On some bright and sunny days, you can maybe handle one of the heart holes. You might swerve around it to avoid it. Maybe leave the room at the perfect time or don’t ever walk into the room where that routine casual conversation is not so casual for you. Because it hurts. Because you have an open wound that’s tender, and perhaps it won’t ever heal. You can try and plug up heart holes, but it’s only a temporary fix. They always come back.
Grief hurts. Physically. Emotionally. Spiritually. Hurt slowly burns. Then, it can leave your eyes dry and your heart and body all sore and achey. When my husband opens his arms and holds me and let’s me cry the tears, my real tears, mean a loss is a loss. His presence tells me that it’s okay to feel the invisible weight of hidden or invisible losses. I don’t have to justify them to anyone to know that my pain is real. Validated. Visible. Even if I have never received sympathy cards. And most likely, never will.
I don’t want to take my pain or losses out on anybody else.
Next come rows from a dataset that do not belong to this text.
compound, symmetry, system, measured, functional, result
monoclinic CsTaOF₄, No. 12, -, -, r2SCAN, ρ_calc 5.46 g/cm³; cohesive energy of the solid 5.54 eV atom⁻¹
TaO2(CNO), C2, -, -, r2SCAN+rVV10, ρ_calc 4.84 g/cm³; cohesive energy of the solid 6.18 eV atom⁻¹
orthorhombic Sc₂Cr₃Si₄, No. 62, NM calculation, -, r2SCAN, ρ_calc 4.75 g/cm³; cohesive energy of the solid 4.62 eV atom⁻¹; N(EF) 0.341 per eV per atom
tetragonal yttrium fluorosulfide, -, -, "density 4.79 g/cm³ (tetragonal PbFCl type, X-ray density)", r2SCAN+rVV10, ρ_calc 4.83 g/cm³; ΔE vs. competing phases -36 meV per atom; cohesive energy of the solid 6.17 eV atom⁻¹
orthorhombic Pd₃Ge, No. 55, -, -, r2SCAN, ρ_calc 10.48 g/cm³; ΔE vs. competing phases 152 meV per atom; cohesive energy of the solid 4.33 eV atom⁻¹; N(EF) 0.40 per eV per atom
RaPbO3, Pm-3m, -, -, r2SCAN, ρ_calc 9.80 g/cm³; ΔE vs. competing phases -26 meV per atom; cohesive energy of the solid 4.41 eV atom⁻¹; N(EF) 0.12 per eV per atom
orthorhombic RbNa₂, No. 74, -, -, PBEsol, ρ_calc 1.39 g/cm³; N(EF) 0.56 per eV per atom
cubic BaPtSi, No. 198, -, -, r2SCAN, ρ_calc 8.04 g/cm³; ΔE vs. competing phases -175 meV per atom; cohesive energy of the solid 5.21 eV atom⁻¹; N(EF) 0.21 per eV per atom
trigonal ThBeBH, No. 156, -, -, r2SCAN, ρ_calc 8.40 g/cm³; ΔE vs. competing phases 100 meV per atom; cohesive energy of the solid 4.93 eV atom⁻¹
orthorhombic K₂AgAlAs₂, No. 72, -, -, r2SCAN+rVV10, ρ_calc 4.07 g/cm³; cohesive energy of the solid 3.06 eV atom⁻¹
Ti2PTe2, R-3m, -, -, optB86b-vdW, ρ_calc 5.85 g/cm³; ΔE vs. competing phases -18 meV per atom; N(EF) 0.48 per eV per atom
Zr5Si3, I4/mcm, -, "Zr5Si3 (hexagonal, P63/mcm): density 5.88 g/cm³ (theoretical density)", r2SCAN, ρ_calc 5.87 g/cm³; cohesive energy of the solid 6.14 eV atom⁻¹; N(EF) 0.808 per eV per atom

That’s one of the reasons I write and how I experience the unfathomable joy of this world along with the deep pains too.
I can sit with my son as he draws a “ginormous smile” on himself in his picture. The green marker smile goes off of his stick boy drawing and around and around the scene because “he’s that happy.” And so am I sitting next to him. Then as suddenly as a car shifts into second gear, I can drop him off at preschool and then switch gears and cry until I reach my husband’s embrace. There’s something so healing in these kind of tears. I can cry some more because he understands my grief. Because of how deeply he cares for me, my struggles become his struggles too. He rides over the broken parts of the road, sitting right next to me. And this makes me cry all over again. Grateful tears for his endless love for me.
I am aware that I am not the only one who grieves the losses that nobody ever saw. I know this. So, I share to let another know that it’s okay to hurt. And it’s okay to cry. And it’s okay to be upset and grateful and joyful. We are beautiful, complicated beings. Why would our emotions and feelings not be overlapping, entertwining, connecting and complicated in the same way as our physical bodies?
Ready or not, here I come. It’s a bit like hide and seek grief. You may unexpectedly stumble upon one of your losses hidden away in the closet or the cabinet up high. Or perhaps somebody else will unintentionally reveal one of your hopes, dreams unfulfilled or losses. I hope you will give yourself permission to grieve. And I hope you will let another share the extraordinarily heavy weight of your invisible loss so that it may become more bearable.